Partner Montague Glover
Queer Places:
Little Windovers, Balsall Heath, Birmingham B12 9NU, Regno Unito
Montague Glover is notable for his depictions of his partnership with his lover, Ralph Edward Hall (December 5, 1913 – 1987), a rare documented example of a gay long-term relationship prior to the legalization of homosexuality in Britain in the 1960s.
Ralph Edward Hall was born 5 December 1913 in Vine Street Buildings off Tooley Street in Bermondsey (now in the London Borough of Southwark). Ralph came from a poor working-class family, had eight brothers and sisters, and his father worked as a wharf labourer and served in the Army during World War I. Hall and Glower met around 1930 and Glover employed him as his manservant, perhaps to provide a social alibi for two men living together. The relationship lasted for more than 50 years, surviving the Second World War during which Hall was drafted to the Royal Air Force. Much of their latter years were spent at Glover's country house, 'Little Windovers', in the village of Balsall Heath, near Coventry, where Glover's eldest sister, Ellen, lived with them until her death in 1954 aged 72.
Ralph was poorly educated, but absolutely devoted to Monty. The strikingly good looking Hall posed for Glover in outdoor settings, yielding photographs that were so suggestive that they could not be shared with the general public. While Ralph was serving for four years in the Royal Air Force, he sent Monty hundreds of love letters – the same sort of letters that countless boys sent to their sweethearts back home to bolster their spirits during the war. Ralph preserved them, and they were published after his death.

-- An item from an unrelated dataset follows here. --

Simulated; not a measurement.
{"formula": "Mg3WO6", "space_group": "R-3", "property": "point defect", "of": {"defect": "interstitial H"}, "method": {"name": "HSE06 supercell at one k-point, with the atoms held where r²SCAN left them after a search in PBEsol, and corrected for its size", "program": "VASP 6.6.1, with our DFT code for the band gap and the permittivities, and pydefect 0.10.1 for the correction"}, "notes": ["Charges from +1 to −1 were calculated, in a supercell of 80 atoms whose images lie 10.2 Å apart. There, at one mean-value k-point, away from Γ, VASP relaxed twelve defect structures with PBEsol, and then, with r²SCAN, the best at each charge that the defect held. A relaxation stops, often at its first step in the second functional, once it is predicted to gain under 4 meV more in the first or 8 meV in the second, and that gain is counted. One that runs out of steps may have up to 50 meV left. The size correction (after Kumagai and Oba) uses a static permittivity of 15 to 22 by axis.", "Only its likeliest places were calculated, so a lower one may have been missed. Only the nearest neighbours are listed, so longer bonds may be left out.", "The remaining notes are on the crystal's structure and ground state.", "In a wide-gap oxide of Ti, V, Nb, Ta, Mo or W, the gap in r²SCAN is typically 0 to 15% below the measured edge of absorption, by our tests.", "With spin–orbit coupling a gap in r²SCAN is usually too narrow, so it needn't be nearer the real one than the gap without."], "caution": "Some of these results are doubtful; see the notes after them.", "structure": {"cell": {"a": 8.619, "c": 10.155}, "sites": [["Mg", "18f", 0.0423, 0.2698, 0.2075], ["W", "3a", 0, 0, 0], ["W", "3b", 0, 0, 0.5], ["O", "18f", 0.0211, 0.1862, 0.8859], ["O", "18f", 0.0248, 0.1979, 0.3974]], "relaxed_in": "r²SCAN", "starting_structure": "a calculated one from the Alexandria database"}, "values": {"host_band_gap_eV": 4.81, "stable_charges": [1, 0, -1], "transition_levels": [{"charges": "+1/0", "above_valence_band_eV": 4.07, "below_conduction_band_eV": 0.74}, {"charges": "0/-1", "above_valence_band_eV": 4.3, "below_conduction_band_eV": 0.51}]}, "ground_state": {"method": "r²SCAN", "program": "our DFT code", "energy_above_hull_meV_per_atom": 33, "magnetic_order": "none"}, "notes_on_the_results": {"notes": ["VASP then ran HSE06 on three of the defect's structures and on the perfect cell, with the atoms held. Those are the states that were stable in r²SCAN or might become so, and the hybrid hasn't tested any other charge. The valence-band top is the perfect cell's highest level, moved by r²SCAN's step from its k-point to the true top, and the gap of 4.8 eV is HSE06's by our DFT code. These values leave out spin–orbit coupling, which narrows the ground state's gap by 0.10 eV.", "As the Fermi level rises through the gap, the defect's charge goes from +1 to 0, then −1. (+1/0) lies 4.07 eV above the valence-band top and 0.74 eV below the conduction-band bottom. (0/−1) lies 4.30 eV above the valence-band top and 0.51 eV below the conduction-band bottom.", "Counting from the valence-band top, the study from r²SCAN's energies, in the same gap, has (+1/0) at 3.64 eV; (0/−1) unsettled at 4.62 eV. That study's energy at a charge of 0 isn't plain r²SCAN's, whose self-interaction tends to spread a carrier. The trapped electron's energy is taken from its orbital, as calculated in the same structure without that carrier.", "At a charge of +1, it has 1 O at 0.98 Å. At a charge of 0, with one unpaired electron and 83% of the atoms' spin on one W, it has 1 O at 0.97 Å. At a charge of −1, it has 1 W at 1.69 Å.", "With self-interaction taken out, the study in r²SCAN traps an electron 1.17 eV from the conduction-band bottom, at a charge of 0. Methods can differ by half an eV or more on such a carrier, even on one structure.", "The charge 0 is stable by only 0.11 eV, which is within this method's error, so it may not be stable at all. In the study in r²SCAN, the last electron at a charge of −1 is bound hardly more deeply, if at all, than one that traps itself in the perfect crystal, which gains 0.83 eV with its self-interaction avoided. So it may belong or pass to the host, and that charge may not be stable. In such a compound of W, HSE06's gap may be too wide as well as too narrow, and the levels' depths err with it."], "on_the_method": {"known_error": "This sort of defect wasn't checked systematically, but donors' levels deeper than 0.1 eV were 0.3 eV from measured ones on average, and anion vacancies' 0.5 eV."}}, "run_times": {"this_property": ["Our DFT code, r²SCAN single point (20 atoms, 54 k-points): 12 s on 4 vCPUs (AMD EPYC).", "Our DFT code, HSE06 single point with band energies (20 atoms, 3×3×3 k-mesh, bands at 5 k-points): 60 s on 16 vCPUs (AMD EPYC).", "Our DFT code, r²SCAN single point with band energies (20 atoms, 108 k-points, bands at 4 k-points): 12 s on 4 vCPUs (AMD EPYC).", "Our DFT code, r²SCAN DFPT Γ-point phonons, permittivity and Born charges with their ground state (20 atoms, 54 k-points, further k-points of its own for the field's response): 34 s on 16 vCPUs (AMD EPYC).", "pydefect, finite-size charge corrections, 21 runs: 2 to 4 s each on 4 vCPUs (Intel Xeon), summing to 47 s.", "Its runs, timed or not, include those on the perfect crystal, and the semilocal search for the defect's structures."]}}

In his later years, Monty was described by his friends as a charming, if somewhat reserved man, and Ralph as an outgoing, cheerful ‘cockney’. After Ralph died in 1987, their house, known as ‘Little Windovers’, near the village of Balsall Heath, between Coventry and Leamington Spa, was put up for sale.
Glover himself died aged 85 in 1983, leaving Ralph Hall as his sole heir. Hall died four years later after suffering a gradual decline in health.